EXTRACT TO READ Block Start
"Mildly" Positive July CPI Won't Be A Game Changer for Canada's Central Bank, Says National Bank
BY MT Newswires | ECONOMIC | 08/19/25 11:53 AM EDT11:53 AM EDT, 08/19/2025 (MT Newswires) -- Canadian inflation was slightly weaker than expected in July, with the modest monthly increase causing the 12-month measure to fall by more than economists had anticipated, said National Bank of Canada.
Core measures were also weaker than forecasted, with the trimmed consumer price index falling unexpectedly by one-tenth of a percentage point over the month, noted the bank.
The recent momentum of core measures was another encouraging feature of the report, with both the trimmed CPI and the median CPI rising by 2.4% on an annualized basis over the past three months, it pointed out.
The sharp decline in gasoline prices (-16.1% year on year) certainly contributed to lower 12-month headline inflation, a phenomenon largely due to the abolition of the carbon tax in April. However, even excluding the effect of indirect taxes, inflationary pressures eased in July.
This slowdown occurred despite the first acceleration in the shelter inflation -- from 2.9% year over year to 3.0% -- since February 2024. Specifically, rents increased by 5.1% year on year, up from 4.7% the previous month. The bank isn't "overly worried" about this.
EXTRACT TO READ Block End
According to the article on Canada's July inflation, by what percentage did rents increase year on year?
SOURCE MATERIAL Block Start
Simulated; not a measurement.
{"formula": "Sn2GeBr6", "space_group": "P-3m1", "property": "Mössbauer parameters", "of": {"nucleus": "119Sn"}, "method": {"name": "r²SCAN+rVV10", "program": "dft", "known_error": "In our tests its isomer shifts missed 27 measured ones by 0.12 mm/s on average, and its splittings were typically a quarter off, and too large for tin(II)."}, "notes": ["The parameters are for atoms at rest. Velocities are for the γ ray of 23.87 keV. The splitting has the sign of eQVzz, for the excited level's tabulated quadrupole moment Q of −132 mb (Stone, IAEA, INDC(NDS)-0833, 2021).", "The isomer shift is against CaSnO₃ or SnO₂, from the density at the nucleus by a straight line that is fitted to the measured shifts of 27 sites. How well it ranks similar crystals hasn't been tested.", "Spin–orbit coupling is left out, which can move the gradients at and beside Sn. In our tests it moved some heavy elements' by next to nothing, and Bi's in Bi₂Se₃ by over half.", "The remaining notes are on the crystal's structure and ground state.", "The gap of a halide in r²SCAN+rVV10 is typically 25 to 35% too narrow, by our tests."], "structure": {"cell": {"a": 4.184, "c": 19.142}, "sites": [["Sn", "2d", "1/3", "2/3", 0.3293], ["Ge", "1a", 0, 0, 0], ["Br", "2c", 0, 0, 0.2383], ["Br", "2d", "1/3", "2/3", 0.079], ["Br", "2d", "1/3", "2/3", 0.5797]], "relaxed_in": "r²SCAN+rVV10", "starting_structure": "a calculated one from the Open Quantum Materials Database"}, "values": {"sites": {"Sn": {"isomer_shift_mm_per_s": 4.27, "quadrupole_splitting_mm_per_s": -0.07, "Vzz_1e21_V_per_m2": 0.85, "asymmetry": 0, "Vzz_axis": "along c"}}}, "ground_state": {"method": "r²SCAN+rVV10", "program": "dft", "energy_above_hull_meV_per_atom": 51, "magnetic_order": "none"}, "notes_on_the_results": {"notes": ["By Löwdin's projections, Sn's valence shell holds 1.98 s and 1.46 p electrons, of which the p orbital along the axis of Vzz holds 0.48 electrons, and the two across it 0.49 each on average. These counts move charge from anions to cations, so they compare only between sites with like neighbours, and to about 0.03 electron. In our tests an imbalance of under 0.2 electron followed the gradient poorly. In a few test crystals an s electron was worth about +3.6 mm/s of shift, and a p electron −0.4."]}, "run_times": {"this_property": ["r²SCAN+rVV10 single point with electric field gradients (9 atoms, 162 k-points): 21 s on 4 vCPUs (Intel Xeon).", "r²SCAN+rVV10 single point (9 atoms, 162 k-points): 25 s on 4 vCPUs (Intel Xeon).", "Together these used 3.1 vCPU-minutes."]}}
SOURCE MATERIAL Block End
YOUR RESPONSE –
5.1%